### Brief
After finding the line with "Measurements on Fe" in the data below, set down exactly each line through the one with "Answer: surface energy σ 3.43 J/m2", inclusive, and stop there.

### Available records
Computed values

[GGA-PBEsol] boron at the Σ7 (321)[-111] symmetric tilt grain boundary in fcc rhodium, solute coverage of one atom per 0.81 nm² (remark: only its sign in r2SCAN was checked against measurements): Rice-Wang change in the work of separation per solute atom (negative if embrittling) (solute at its most stable site on either fracture surface) = 0.28 eV
[scalar-relativistic r²SCAN] an isolated pair of neutral Sr and Xe atoms, lowest electronic state found, relative to the separate atoms (remark: not checked against measurements): interaction energy (1.4 Å apart) = 70.82 eV, interaction energy (1.5 Å apart) = 52.18 eV, interaction energy (1.6 Å apart) = 38.37 eV, interaction energy (1.8 Å apart) = 20.55 eV, interaction energy (2 Å apart) = 11.10 eV, interaction energy (2.2 Å apart) = 6.010 eV
[optB88-vdW//r²SCAN+rVV10] amorphous Al2O3 with 7.2 OH per nm², dimethylbis(methylcyclopentadienyl)hafnium adsorbed, 2.22 nm² cell (remark: not checked against measurements; includes a surface proton's move; one patch of a glass that a learned potential made; the slab has a lower form): molecular adsorption energy (negative if bound) = -1.20 eV
[optB88-vdW//rev-vdW-DF2] reaction Ir(MeCp)(cod)(g) + 9/4 CH3OH(g) → Ir(s) + 7 C2H4(g) + 9/4 CO(g), cod: 1,5-cyclooctadiene (remark: this method missed its lab check, putting depositions too far uphill): electronic reaction energy = 4.76 eV, reaction free energy with each gas at 1 bar (200 °C) = -0.77 eV, reaction free energy with each gas at 1 bar (300 °C) = -1.80 eV, reaction free energy with each gas at 1 bar (400 °C) = -2.81 eV
[BEEF-vdW on rescaled rev-vdW-DF2 geometries] Ta in place of one Si atom 0.6 Å below the Si-terminated hexagonal MoSi2(10-11) surface (remark: the same calculation in rev-vdW-DF2 missed its lab check on pure metals): substitution energy (Ta taken from solid Ta, Si returned to solid Si) = 1.01 eV, segregation energy (from the like site 4.5 Å deep, negative if this site is favored) = -0.73 eV
[HSE06 on r²SCAN geometries] InGaZnO4 (amorphous, low density, 4.75 g/cm³), In atom (bonded to 5 O at 2.05 to 2.39 Å), pristine, quenched model 7 (remark: such values missed their lab check, which had only other elements; a learned potential made the glass): quadrupole coupling C_Q of ¹¹⁵In = -171 MHz
[rev-vdW-DF2] the reaction AlH3(N(CH3)3)* → AlH2(N(CH3)3)* + H* on Al-terminated θ-CuAl2(001) precovered with 2.2 dmap per nm², 1.83 nm² cell, dmap: 1-dimethylamino-2-propoxide (remark: the saddle has no imaginary mode on a rigid slab; the surface itself rearranges): Al-H distance in the transition state (breaking bond) = 2.77 Å, net Bader charge on the adsorbate in the transition state = -0.68 e, zero-point correction to the forward barrier = -0.11 eV
[rev-vdW-DF2//r²SCAN+rVV10] initially bare MgO(100) after substitution of 0.7 O per nm², each by 2 F, removal of one surface atom as MgF2(g), lateral cell area of 1.41 nm² (remark: not checked against measurements; an upper bound): removal energy (at the easiest site found, with any ligands taken from the surface) = 6.19 eV
[r²SCAN ΔSCF on r²SCAN+rVV10 geometries] clean (010)-oriented NiSi surface (Pnma convention, b shorter than a and c), O atom (bonded to H and C, and to Si of the surface) of intact adsorbed EtOH, at a coverage of 0.89/nm² (remark: its lab check passed, but had no case like this; the thin slab distorts; the surface is metastable, as it has a lower form): core-level O 1s binding energy (from the Fermi level, calibrated to one measured line) = 533.88 eV
[r2SCAN meta-GGA] interstitial H in amorphous In-Ga-Zn oxide (In:Ga:Zn = 1:4:1), charge -1, as a hydroxyl whose O is bonded to Ga at 2.06 Å, In at 2.12 Å, with the next O 1.7 Å from H (remark: a learned potential made the glass; this method's wavenumbers just missed their lab check): harmonic O-H stretch wavenumber = 3111 cm-1, O-H bond length = 0.993 Å, Bader charge of H = 0.60 e
[transition-state theory on optB88-vdW//r²SCAN+rVV10] amorphous Si3N4 with 4.3 NH2 and 4.3 NH per nm², reaction [C5HF6O2]* + MoCl5 → Cl* + [C5HF6O2]MoCl4 at a full inhibitor layer of hexafluoroacetylacetone (enol) (bound by Hhfac + NH2* → C5HO2F6* + NH3; 1.7 per nm²), 1.16 nm² cell, gas at 10 Pa (remark: not checked against measurements; a higher saddle may lie on the way; its edge-sharing tetrahedra may be unusually reactive; one patch of a glass that a learned potential made; the slab has a lower form; with estimated vibrations): log10 of the rate constant of the reaction from the adsorbed state in s⁻¹ (400 °C) = -5.1
[RPBE//rev-vdW-DF2] the reaction Al(N(CH3)2)(Cp)* → Al(Cp)* + N(CH3)2* on Al/Co-terminated CoAl(110): activation barrier from the adsorbed reactant = 0.94 eV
Formula	Symmetry	Case	experimental value	Functional	Result
LiBaAl3N4	P42/m	gap: HSE06, wavelength: 589, thickness: 500	-	r2SCAN with independent particles and HSE06's gap	spread of the onset of absorption between polarisations 0.40 eV; absorption coefficient at 589 nm 0.00 per μm; limiting solar efficiency of a film 500 nm thick 0.6 %; electronic permittivity by independent particles 4.66; Abbe number 26.6
alpha-dilithium oxide	-	gap: HSE06, wavelength: 355, thickness: 500	electronic permittivity 2.68 (infrared reflectivity)	r2SCAN with independent particles and HSE06's gap	spread of the onset of absorption between polarisations 0.00 eV; absorption coefficient at 355 nm 0.00 per μm; limiting solar efficiency of a film 500 nm thick 0.0 %; electronic permittivity by independent particles 2.60; Abbe number 54.0
Sn₁₂Al₂₃AgTe₁₂	P1	gap: own, wavelength: 1550, thickness: 500	-	r2SCAN with independent particles and HSEsol's gap	spread of the onset of absorption between polarisations 0.08 eV; absorption coefficient at 1550 nm 0.78 per μm; limiting solar efficiency of a film 500 nm thick 18.7 %; electronic permittivity by independent particles 11.94
Fe₂MgO₃	C2/c	gap: HSE06, wavelength: 589, thickness: 500	-	r2SCAN+U with independent particles and HSE06's gap	spread of the onset of absorption between polarisations 0.11 eV; absorption coefficient at 589 nm 0.00 per μm; limiting solar efficiency of a film 500 nm thick 1.2 %; electronic permittivity by independent particles 4.15
In₂KCsF₆	Pc	gap: HSE06, wavelength: 589, thickness: 500	-	r2SCAN+rVV10 with independent particles and HSE06's gap	spread of the onset of absorption between polarisations 0.05 eV; absorption coefficient at 589 nm 0.00 per μm; limiting solar efficiency of a film 500 nm thick 0.0 %; electronic permittivity by independent particles 2.63; Abbe number 25.8
Al₄ZnMgO₈	R3̄m	gap: G0W0, wavelength: 193, thickness: 500	-	r2SCAN with independent particles and G0W0's gap	spread of the onset of absorption between polarisations 0.15 eV; absorption coefficient at 193 nm 0.00 per μm; limiting solar efficiency of a film 500 nm thick 0.0 %; electronic permittivity by independent particles 2.73; Abbe number 95.7
Sn₂GeO₆	P4₂/mnm	gap: HSE06, wavelength: 589, thickness: 500	-	r2SCAN with independent particles and HSE06's gap	spread of the onset of absorption between polarisations 0.88 eV; absorption coefficient at 589 nm 0.00 per μm; limiting solar efficiency of a film 500 nm thick 0.5 %; electronic permittivity by independent particles 3.76; Abbe number 34.4
Ba₄SrH₄(CN₂)₃	P4/mbm	gap: HSE06, wavelength: 589, thickness: 500	-	r2SCAN with independent particles and HSE06's gap	spread of the onset of absorption between polarisations 0.11 eV; absorption coefficient at 589 nm 0.00 per μm; limiting solar efficiency of a film 500 nm thick 0.3 %; electronic permittivity by independent particles 3.62; Abbe number 23.9
diopside (CaMgSi2O6)	C2/c	gap: HSE06, wavelength: 589, thickness: 500	-	r2SCAN+rVV10 with independent particles and HSE06's gap	spread of the onset of absorption between polarisations 0.66 eV; absorption coefficient at 589 nm 0.00 per μm; limiting solar efficiency of a film 500 nm thick 0.0 %; electronic permittivity by independent particles 2.77; Abbe number 76.4
RuOsSi4	Cmce	gap: HSE06, wavelength: 589, thickness: 500	-	r2SCAN with independent particles and HSE06's gap	spread of the onset of absorption between polarisations 0.08 eV; absorption coefficient at 589 nm 6.21 per μm; limiting solar efficiency of a film 500 nm thick 14.4 %; electronic permittivity by independent particles 15.64
Hf₂Pb₃O₁₀	Pbcn	gap: G0W0, wavelength: 589, thickness: 500	-	r2SCAN with independent particles and G0W0's gap	spread of the onset of absorption between polarisations 0.19 eV; absorption coefficient at 589 nm 4.34 per μm; limiting solar efficiency of a film 500 nm thick 24.2 %; electronic permittivity by independent particles 5.30
Ga₂Be₆Cd₂₇S₃₅	P1	gap: own, wavelength: 589, thickness: 500	-	r2SCAN with independent particles and r2SCANh's gap	spread of the onset of absorption between polarisations 0.00 eV; absorption coefficient at 589 nm 1.37 per μm; limiting solar efficiency of a film 500 nm thick 21.0 %; electronic permittivity by independent particles 5.75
compound, space group, system, lab value, functional, remark, result
WMo(001), No. 11, film thickness 10.4 Å, -, LDA, -, electronic density of states near the Fermi level (within about 0.2 eV) 0.755 states/eV per atom
MgAg3(100), No. 139, film thickness 4.1 Å, -, PBEsol, -, surface energy 1.11 J/m²
cubic spinel zinc aluminum sulfide, -, "neutral interstitial F, 28-atom supercell, elemental reference states", -, optB88-vdW, doubtful: it includes the strain energy of another functional's geometry, defect formation enthalpy ΔHf -0.68 eV
TiNbCN, R3m, "neutral Nb-on-Ti antisite, 28-atom cell", -, r2SCAN, -, average outward relaxation of the first-neighbor shell around the defect 0.030 Å; greatest distance moved by any host atom 0.035 Å
Li4Co3OF8, No. 8, -, -, r2SCAN, -, maximum site-projected spin moment 2.622 μB
zirconium(IV) silicate, -, "thin (001)-oriented layer, approximately 13 Å thick, with Se on the outermost O sites", -, HSE06@PBE, -, calculated energy band gap 1.37 eV
YNiAl, No. 189, -, -, r2SCAN+rVV10, -, electronic density of states near the Fermi level (within about 0.4 eV) 0.692 states/eV per atom
Cd2PI, P3m1, "(11-20) surface, 6.5 Å film", -, r2SCAN, -, mean NN distance 2.572 Å; vertical distance between the film's topmost and bottommost nuclei 4.851 Å; min. internuclear distance 2.434 Å
trilithium bismuthide, No. 194, -, Li3Bi (Fm-3m): formation enthalpy -234 kJ/mol, PBEsol, -, formation energy from the elements -0.55 eV atom⁻¹
Si2GeC, No. 115, "neutral C-on-Si antisite defect, 32-atom supercell, elemental reference states", -, LDA, -, defect formation enthalpy ΔHf 2.69 eV
WSiC2, R3m, "B substituting for C (4-fold site), 1 in 14", -, vdW-DF-cx, -, electronic density of states near the Fermi level (within about 0.4 eV) 0.390 states/eV per atom
dicobalt carbide, No. 58, -, volume 9.38 Å³/atom (diffraction), PBE, -, volume per atom 9.1 Å3/atom
gallium(III) antimonide(110), -, film thickness 10.8 Å, "electron affinity 4.06 eV (single crystal, (110) face, photoelectric threshold minus gap)", HSE06, -, electron affinity χ 3.74 eV
hexagonal cadmium(II) selenide(11-20), -, film thickness 8.6 Å, "CdSe (wurtzite, P63mc): ionisation energy 6.62 eV (photothreshold)", PBEsol, -, ionisation energy 5.84 eV
NbW2MoS8, No. 187, "Sb incorporated on the S sublattice (site 4 of 4), 12.5% Sb substitution", -, optB88-vdW, doubtful, electronic density of states near the Fermi level (within about 0.4 eV) 0.126 states/eV per atom
Ba2Bi2O2Se3, No. 12, "P incorporated on the Se sublattice (6-fold site), substituted fraction x = 1/9", -, PBEsol, doubtful, total spin moment per cell 0.355 μB; maximum site-projected spin moment 0.070 μB
BaSrH3NO6, No. 174, -, -, rSCAN, doubtful, mh* (harmonic average over directions) 3.917 m_e
NbWS4, -, sheet, -, PBEsol, -, electronic density of states near the Fermi level (within about 0.4 eV) 0.436 states/eV per atom
RbLi2H3(11-20), No. 164, film thickness 8.3 Å, -, HSE06, "doubtful: the cells may differ in a second way, such as a distortion that only some of them made, so their differences needn't come from the stated change", ionisation energy 3.99 eV
InGaN2(11-20), No. 160, film thickness 10.1 Å, -, PBE, doubtful: it includes the strain energy of another functional's geometry, surface energy 1.28 J/m²
CuInPI, No. 24, -, -, PBE, -, a-axis length 5.873 Å; b-axis lattice constant 6.116 Å; cell parameter along the c axis 12.52 Å
V2SbTeS, P21/m, "(010) surface, 9.9 Å film", -, PBEsol, -, surface energy 1.04 J/m²
Cu2InAlS4, No. 82, "Co incorporated on the Cu sublattice (site 1 of 2), substituted fraction x = 1/8", -, PBE, -, total spin moment per cell 2.074 μB; maximum site-projected spin moment 1.708 μB
TaNbC2, R-3m, -, -, PBE, -, electronic density of states near the Fermi level (within about 0.4 eV) 0.336 states/eV per atom
La5YO9, No. 156, "neutral O vacancy (site 2 of 9), 45-atom supercell, elemental reference states", -, SevenNet-l3i5 (machine-learned potential), -, defect formation enthalpy ΔHf 6.06 eV
MnFeB8(110), No. 10, film thickness 5.0 Å, -, LDA, -, work function φ 5.35 eV
monoclinic zirconium(IV) oxide(001), No. 14, film thickness 7.8 Å, "ZrO2 (monoclinic, P21/c): mean surface energy 1.9 J/m² (surface enthalpy, derived from experimental data)", r2SCAN, -, surface energy 1.49 J/m²
GeSn3, P2/m, "Ga substituting for Sn (next to 1 Ge and 3 Sn), 8.33% Ga", -, r2SCAN+SOC, -, electronic density of states near the Fermi level (within about 0.4 eV) 0.163 states/eV per atom
In3Ga2P2As3, R3m, "(11-20) surface, 4.1 Å film", -, r2SCAN, -, mean NN distance 2.438 Å; vertical distance between the film's topmost and bottommost nuclei 2.886 Å; min. internuclear distance 2.319 Å
In3GaO6, No. 146, -, -, PBE, doubtful, mh* (harmonic average over directions) 1.680 m_e
HfSnO4, No. 113, -, -, r2SCAN, -, formation energy from the elements -2.87 eV atom⁻¹
TiNbRu4Al2, No. 166, "Ge incorporated on the Al sublattice, substituted fraction x = 1/8", -, PBEsol, -, ΔE_sub 0.11 eV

DFT results

Task: estimate the MACE-MPA-0 (machine-learned potential) result for the (100) rutile chromium(IV) oxide surface (4.4 Å film).
Answer: surface energy σ 0.96 J/m2

Q: What does r2SCAN+rVV10 give for the (110) surface of RhNiAl2 [P4/mmm] (8.3 Å film) (remark: doubtful: it includes the strain energy of another functional's geometry)?
A: The surface energy σ is 2.05 J/m2.

Q: What does PW91 give for the (11-20) TiSiC2 surface [P6_3mc] (4.8 Å film) (remark: doubtful: it includes the strain energy of another functional's geometry)?
A: The surface energy σ is 2.21 J/m2.

Task: estimate the PBEsol result for the (100) ordered Zr0.5Ti0.5O2 surface [Pmn2_1] (3.9 Å film).
Answer: surface energy σ 0.44 J/m2

Q: What does WC give for the (110) rock-salt lead monotelluride surface (11.6 Å film) (remark: doubtful: it includes the strain energy of another functional's geometry)?
A: The surface energy σ is 0.44 J/m2.

Measurements on Fe (δ, Im-3m) find a mean surface energy of 2.08 J/m² (polycrystal).
Task: estimate the LDA result for the (001) elemental iron surface [Im-3m] (13.8 Å film).
Answer: surface energy σ 3.43 J/m2

In experiments on MgO (Fm-3m), the mean surface energy is 1 J/m² (298 K, in vacuum or inert gas).
Task: estimate the PBE result for the (10-10) surface of wurtzite MgO [P63mc] (14.3 Å film) (remark: doubtful: it includes the strain energy of another functional's geometry).
Answer: surface energy σ 1.43 J/m2

Q: What does LDA give for the (0001) ilmenite-type magnesium metastannate surface [R-3] (4.7 Å film)?
A: The surface energy σ is 1.17 J/m2.

Q: What does PBE give for the (110) ZrVC2 surface [P4/mmm] (8.9 Å film) (remark: doubtful: it includes the strain energy of another functional's geometry)?
A: The surface energy σ is 0.91 J/m2.

Task: estimate the PBE result for the (100) surface of RhAuPb4 [I422] (10.7 Å film).
Answer: surface energy σ 0.36 J/m2

Q: What does MACE-MPA-0 (machine-learned potential) give for the (11-20) surface of PdNiSi4 [R-3m] (5.9 Å film)?
A: The surface energy σ is 1.09 J/m2.

Measurements on GaP (zinc-blende, F-43m) find a surface energy of 1.9 J/m² ((110) face).
Q: What does r2SCAN give for the (10-10) wurtzite gallium monophosphide surface [P6_3mc] (10.1 Å film) (remark: doubtful: it includes the strain energy of another functional's geometry)?
A: The surface energy σ is 0.78 J/m2.

Q: What does LDA give for the (110) Heusler MnNi2Sb surface (6.3 Å film) (remark: doubtful: it includes the strain energy of another functional's geometry)?
A: The surface energy σ is 1.46 J/m2.

Task: estimate the EAM (force field) result for the (110) W2Mo surface [Cmme] (6.4 Å film).
Answer: surface energy σ 2.86 J/m2

Q: What does PBE give for the (010) Sc3CoC4 surface [Immm] (10.7 Å film) (remark: doubtful: it includes the strain energy of another functional's geometry)?
A: The surface energy σ is 2.26 J/m2.

Q: What does PBE give for the (11-20) ordered ZnSe0.5Te0.5 surface [P3m1] (8.4 Å film)?
A: The surface energy σ is 0.18 J/m2.

Q: What does PBE give for the (100) ordered W0.6Mo0.4 surface [C2/m] (10.6 Å film)?
A: The surface energy σ is 3.59 J/m2.

Q: What does PBE give for the (111) Al3Co surface [Pm-3m] (6.5 Å film) (remark: doubtful: it includes the strain energy of another functional's geometry)?
A: The surface energy σ is 0.77 J/m2.

Q: What does EAM (force field) give for the (11-20) hcp rhenium surface [P6_3/mmc] (9.7 Å film)?
A: The surface energy σ is 2.94 J/m2.

Task: estimate the PBEsol result for the (11-20) ZnAl3C3 surface [R3m] (6.8 Å film).
Answer: surface energy σ 1.92 J/m2

Q: What does PBEsol give for the (010) Bi3Sb surface [Cm] (6.8 Å film) (remark: doubtful: it includes the strain energy of another functional's geometry)?
A: The surface energy σ is 0.46 J/m2.

Q: What does PET-OMat-S (machine-learned potential) give for the (010) In3Ga3Sb2As4 surface [Cm] (12.8 Å film)?
A: The surface energy σ is 0.45 J/m2.

Q: What does PET-OMat-S (machine-learned potential) give for the (100) surface of Cu2Zn [I4/mmm] (6.6 Å film)?
A: The surface energy σ is 1.47 J/m2.

Measurements on Pt (Fm-3m) find a mean surface energy of 2.28 J/m² (polycrystal).
Q: What does EAM (force field) give for the (110) face-centered cubic platinum surface (12.5 Å film)?
A: The surface energy σ is 1.75 J/m2.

### Result below
Measurements on Fe (δ, Im-3m) find a mean surface energy of 2.08 J/m² (polycrystal).
Task: estimate the LDA result for the (001) elemental iron surface [Im-3m] (13.8 Å film).
Answer: surface energy σ 3.43 J/m2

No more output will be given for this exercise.